Published in PC Hardware

China-fighting US government investment in chips wipes value from chipmakers

by on12 October 2022

This was not such a good idea after all

While you might think that taking tax payers money away from poor people and giving it to rich chip makers might help build them up, it turns out that giving them too much cash has been a poisoned pill  $240 Billion Stock Valuation on the deal. 

For those who came in late, the US government thought that it would be a really good way to restrict China's military potential by denying access to government-controlled entities leading processor designs, chip development, and production capabilities. It has allocated billions of dollars to US chipmakers to make the companies set up shop in the US.

However, there are signs that this has had a negative effect on US chipmakers and wiped billions of dollars from the semiconductor industry's global market value. Some US companies are already restricting access to certain China-based companies to their products and services, whereas others are waiting before the U.S. government makes its restrictions official, or their cheques from the US government clear.

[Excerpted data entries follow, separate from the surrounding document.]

Calculations on an isolated neutral Al–Cu atom pair (lowest-energy state found, with respect to the isolated atoms) with scalar-relativistic Hartree-Fock (remark: not checked against measurements) yield an interaction potential at an internuclear distance of 0.2 Å of 7200.6 eV, an interaction potential at an internuclear distance of 0.25 Å of 4577.7 eV, an interaction potential at an internuclear distance of 0.3 Å of 2986.9 eV, an interaction potential at an internuclear distance of 0.35 Å of 2022.1 eV, an interaction potential at an internuclear distance of 0.4 Å of 1413.1 eV and an interaction potential at an internuclear distance of 0.45 Å of 1012.7 eV.
With scalar-relativistic r2SCAN, we obtain for an isolated neutral He–Sn atom pair (lowest-energy state found, with respect to the isolated atoms) (remark: not checked against measurements) an interaction potential at an internuclear distance of 2.4 Å of 0.084 eV and an interaction potential at an internuclear distance of 2.6 Å of 0.036 eV.
With scalar-relativistic CCSD(T), we obtain for an isolated pair of neutral Ne and Na atoms (lowest electronic state found, relative to the separate atoms) (remark: not checked against measurements) an interaction potential at an internuclear distance of 1.4 Å of 5.019 eV, an interaction potential at an internuclear distance of 1.5 Å of 3.141 eV, an interaction potential at an internuclear distance of 1.6 Å of 1.993 eV, an interaction potential at an internuclear distance of 1.8 Å of 0.858 eV, an interaction potential at an internuclear distance of 2 Å of 0.423 eV and an interaction potential at an internuclear distance of 2.2 Å of 0.246 eV.
With scalar-relativistic PBE0, we obtain for an isolated neutral C–N atom pair (lowest-energy state found, with respect to the isolated atoms) (remark: not checked against measurements) an interaction potential at an internuclear distance of 0.25 Å of 660.5 eV, an interaction potential at an internuclear distance of 0.3 Å of 444.1 eV, an interaction potential at an internuclear distance of 0.35 Å of 314.6 eV, an interaction potential at an internuclear distance of 0.4 Å of 232.4 eV, an interaction potential at an internuclear distance of 0.45 Å of 175.0 eV and an interaction potential at an internuclear distance of 0.5 Å of 129.9 eV.
Calculations on an isolated neutral Fe–Cs atom pair (lowest-energy state found, with respect to the isolated atoms) with scalar-relativistic MP2 (remark: not checked against measurements) yield an interaction potential at an internuclear distance of 0.9 Å of 252.9 eV, an interaction potential at an internuclear distance of 1 Å of 155.0 eV, an interaction potential at an internuclear distance of 1.1 Å of 97.76 eV, an interaction potential at an internuclear distance of 1.2 Å of 63.27 eV, an interaction potential at an internuclear distance of 1.3 Å of 39.73 eV and an interaction potential at an internuclear distance of 2 Å of 2.104 eV.
With scalar-relativistic PBE0, we obtain for an isolated pair of neutral H and Nb atoms (lowest electronic state found, relative to the separate atoms) (remark: not checked against measurements) an interaction potential at an internuclear distance of 0.25 Å of 542.4 eV, an interaction potential at an internuclear distance of 0.3 Å of 375.7 eV, an interaction potential at an internuclear distance of 0.35 Å of 271.7 eV, an interaction potential at an internuclear distance of 0.4 Å of 200.4 eV, an interaction potential at an internuclear distance of 0.45 Å of 149.0 eV and an interaction potential at an internuclear distance of 0.5 Å of 111.5 eV.
Calculations on an isolated neutral Ni–Sn atom pair (lowest-energy state found, with respect to the isolated atoms) with scalar-relativistic ωB97M-V (remark: not checked against measurements) yield an interaction potential at an internuclear distance of 0.7 Å of 644.9 eV, an interaction potential at an internuclear distance of 0.8 Å of 395.0 eV, an interaction potential at an internuclear distance of 0.9 Å of 248.9 eV, an interaction potential at an internuclear distance of 1 Å of 157.9 eV, an interaction potential at an internuclear distance of 1.1 Å of 98.80 eV and an interaction potential at an internuclear distance of 1.2 Å of 61.69 eV.
With scalar-relativistic PBE0, we obtain for an isolated pair of neutral Mo and Ba atoms (lowest electronic state found, relative to the separate atoms) (remark: not checked against measurements) an interaction potential at an internuclear distance of 1.4 Å of 49.96 eV, an interaction potential at an internuclear distance of 1.5 Å of 32.00 eV, an interaction potential at an internuclear distance of 1.6 Å of 20.13 eV, an interaction potential at an internuclear distance of 1.8 Å of 7.286 eV, an interaction potential at an internuclear distance of 2 Å of 2.213 eV and an interaction potential at an internuclear distance of 2.2 Å of 0.696 eV.
With scalar-relativistic r2SCAN, we obtain for an isolated pair of neutral Mn and W atoms (lowest electronic state found, relative to the separate atoms) (remark: not checked against measurements; lacks spin-orbit coupling, which matters here) an interaction potential at an internuclear distance of 1 Å of 121.9 eV, an interaction potential at an internuclear distance of 1.1 Å of 70.15 eV, an interaction potential at an internuclear distance of 1.2 Å of 39.61 eV, an interaction potential at an internuclear distance of 1.3 Å of 21.43 eV, an interaction potential at an internuclear distance of 1.4 Å of 10.86 eV and an interaction potential at an internuclear distance of 1.5 Å of 4.966 eV.
With scalar-relativistic PBE0, we obtain for an isolated neutral He–Cl atom pair (lowest-energy state found, with respect to the isolated atoms) (remark: not checked against measurements) an interaction potential at an internuclear distance of 0.05 Å of 7008.6 eV, an interaction potential at an internuclear distance of 0.07 Å of 4487.8 eV, an interaction potential at an internuclear distance of 0.1 Å of 2682.6 eV, an interaction potential at an internuclear distance of 0.125 Å of 1892.6 eV, an interaction potential at an internuclear distance of 0.15 Å of 1402.7 eV and an interaction potential at an internuclear distance of 0.2 Å of 858.1 eV.
With scalar-relativistic r2SCAN, we obtain for an isolated pair of neutral Mg and Hf atoms (lowest electronic state found, relative to the separate atoms) (remark: not checked against measurements) an interaction potential at an internuclear distance of 0.6 Å of 681.3 eV, an interaction potential at an internuclear distance of 0.7 Å of 393.6 eV and an interaction potential at an internuclear distance of 0.8 Å of 243.4 eV.
Calculations on an isolated neutral Na–I atom pair (lowest-energy state found, with respect to the isolated atoms) with scalar-relativistic CCSD(T) (remark: not checked against measurements) yield an interaction potential at an internuclear distance of 2 Å of -0.266 eV and an interaction potential at an internuclear distance of 2.2 Å of -2.064 eV.
Calculations on an isolated pair of neutral Li and Y atoms (lowest electronic state found, relative to the separate atoms) with scalar-relativistic PBE0 (remark: not checked against measurements) yield an interaction potential at an internuclear distance of 0.1 Å of 8117.0 eV, an interaction potential at an internuclear distance of 0.125 Å of 5620.2 eV, an interaction potential at an internuclear distance of 0.15 Å of 4067.2 eV, an interaction potential at an internuclear distance of 0.2 Å of 2352.3 eV, an interaction potential at an internuclear distance of 0.25 Å of 1512.7 eV and an interaction potential at an internuclear distance of 0.3 Å of 1047.5 eV.
Calculations on an isolated neutral Ti–Bi atom pair (lowest-energy state found, with respect to the isolated atoms) with scalar-relativistic PBE0 (remark: not checked against measurements; lacks spin-orbit coupling, which matters here) yield an interaction potential at an internuclear distance of 1.1 Å of 134.3 eV, an interaction potential at an internuclear distance of 1.2 Å of 91.01 eV, an interaction potential at an internuclear distance of 1.3 Å of 61.01 eV, an interaction potential at an internuclear distance of 1.4 Å of 40.92 eV, an interaction potential at an internuclear distance of 1.5 Å of 27.56 eV and an interaction potential at an internuclear distance of 1.6 Å of 18.18 eV.
With scalar-relativistic LDA, we obtain for an isolated neutral As–Xe atom pair (lowest-energy state found, with respect to the isolated atoms) (remark: not checked against measurements) an interaction potential at an internuclear distance of 3.5 Å of -0.070 eV and an interaction potential at an internuclear distance of 3.75 Å of -0.075 eV.
With scalar-relativistic LDA, we obtain for an isolated pair of neutral H and He atoms (lowest electronic state found, relative to the separate atoms) (remark: not checked against measurements) an interaction potential at an internuclear distance of 2 Å of 0.036 eV and an interaction potential at an internuclear distance of 2.2 Å of 0.006 eV.
Calculations on an isolated pair of neutral In and Pb atoms (lowest electronic state found, relative to the separate atoms) with scalar-relativistic r2SCAN (remark: not checked against measurements; lacks spin-orbit coupling, which matters here) yield an interaction potential at an internuclear distance of 1.2 Å of 145.6 eV, an interaction potential at an internuclear distance of 1.3 Å of 94.23 eV, an interaction potential at an internuclear distance of 1.4 Å of 61.09 eV, an interaction potential at an internuclear distance of 1.5 Å of 39.69 eV, an interaction potential at an internuclear distance of 1.6 Å of 25.74 eV and an interaction potential at an internuclear distance of 1.8 Å of 10.47 eV.
With scalar-relativistic Hartree-Fock, we obtain for an isolated pair of neutral He and Mn atoms (lowest electronic state found, relative to the separate atoms) (remark: not checked against measurements) an interaction potential at an internuclear distance of 2 Å of 0.911 eV, an interaction potential at an internuclear distance of 2.2 Å of 0.623 eV, an interaction potential at an internuclear distance of 2.4 Å of 0.424 eV, an interaction potential at an internuclear distance of 2.6 Å of 0.285 eV, an interaction potential at an internuclear distance of 2.8 Å of 0.190 eV and an interaction potential at an internuclear distance of 3 Å of 0.125 eV.
With scalar-relativistic r2SCAN, we obtain for an isolated neutral B–Ga atom pair (lowest-energy state found, with respect to the isolated atoms) (remark: not checked against measurements) an interaction potential at an internuclear distance of 0.1 Å of 10847.7 eV, an interaction potential at an internuclear distance of 0.125 Å of 7527.9 eV, an interaction potential at an internuclear distance of 0.15 Å of 5448.6 eV, an interaction potential at an internuclear distance of 0.2 Å of 3090.8 eV, an interaction potential at an internuclear distance of 0.25 Å of 1906.8 eV and an interaction potential at an internuclear distance of 0.3 Å of 1263.2 eV.
With scalar-relativistic PBE0, we obtain for an isolated neutral C–Hf atom pair (lowest-energy state found, with respect to the isolated atoms) (remark: not checked against measurements; lacks spin-orbit coupling, which matters here) an interaction potential at an internuclear distance of 0.8 Å of 119.8 eV, an interaction potential at an internuclear distance of 0.9 Å of 68.82 eV, an interaction potential at an internuclear distance of 1 Å of 39.19 eV, an interaction potential at an internuclear distance of 1.1 Å of 21.44 eV, an interaction potential at an internuclear distance of 1.2 Å of 10.80 eV and an interaction potential at an internuclear distance of 1.3 Å of 4.312 eV.
With scalar-relativistic Hartree-Fock, we obtain for an isolated pair of neutral Nb and Lu atoms (lowest electronic state found, relative to the separate atoms) (remark: not checked against measurements) an interaction potential at an internuclear distance of 0.8 Å of 582.9 eV, an interaction potential at an internuclear distance of 0.9 Å of 354.1 eV, an interaction potential at an internuclear distance of 1 Å of 217.3 eV, an interaction potential at an internuclear distance of 1.1 Å of 136.5 eV, an interaction potential at an internuclear distance of 1.2 Å of 87.86 eV and an interaction potential at an internuclear distance of 1.3 Å of 57.69 eV.
Calculations on an isolated neutral He–Cs atom pair (lowest-energy state found, with respect to the isolated atoms) with scalar-relativistic MP2 (remark: not checked against measurements) yield an interaction potential at an internuclear distance of 0.9 Å of 48.01 eV, an interaction potential at an internuclear distance of 1 Å of 33.52 eV, an interaction potential at an internuclear distance of 1.1 Å of 24.10 eV, an interaction potential at an internuclear distance of 1.2 Å of 17.64 eV, an interaction potential at an internuclear distance of 1.3 Å of 13.02 eV and an interaction potential at an internuclear distance of 1.4 Å of 9.601 eV.
Calculations on an isolated neutral Co–Hf atom pair (lowest-energy state found, with respect to the isolated atoms) with scalar-relativistic ωB97M-V (remark: not checked against measurements; lacks spin-orbit coupling, which matters here) yield an interaction potential at an internuclear distance of 1 Å of 123.2 eV, an interaction potential at an internuclear distance of 1.1 Å of 71.85 eV, an interaction potential at an internuclear distance of 1.2 Å of 41.35 eV, an interaction potential at an internuclear distance of 1.3 Å of 22.97 eV, an interaction potential at an internuclear distance of 1.4 Å of 12.12 eV and an interaction potential at an internuclear distance of 1.5 Å of 5.870 eV.
Calculations on an isolated neutral P–Sb atom pair (lowest-energy state found, with respect to the isolated atoms) with scalar-relativistic ωB97M-V (remark: not checked against measurements) yield an interaction potential at an internuclear distance of 2.2 Å of -3.442 eV.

The issue is less about where the chips are made, which is what has concerned the US government and more the fact that China consumes loads of semiconductors and produces loads of chips in the country. China must adopt the latest technologies designed in the country and elsewhere to support its economic and humanitarian development.

The Biden administration wants to make things worse with more severe sanctions against China's chip sector in the coming weeks or months. The idea is to get Chinese contract chipmaker SMIC to stop making chips using its 14nm-class fabrication technology (and thinner) nodes and YMTC to cease advancing its 3D NAND memory. Although to be fair, this cunning plan is just continuing what Donald Trump did.  Trump while being a friend of Tsar Putin and wanting to pull the US out of NATO was very worried about the Chinese.

But large chip companies have seen their values drop down the loo as investors have been expecting slowing demand for chips, but this anti-Chinese plan generally has made chip companies less valuable. 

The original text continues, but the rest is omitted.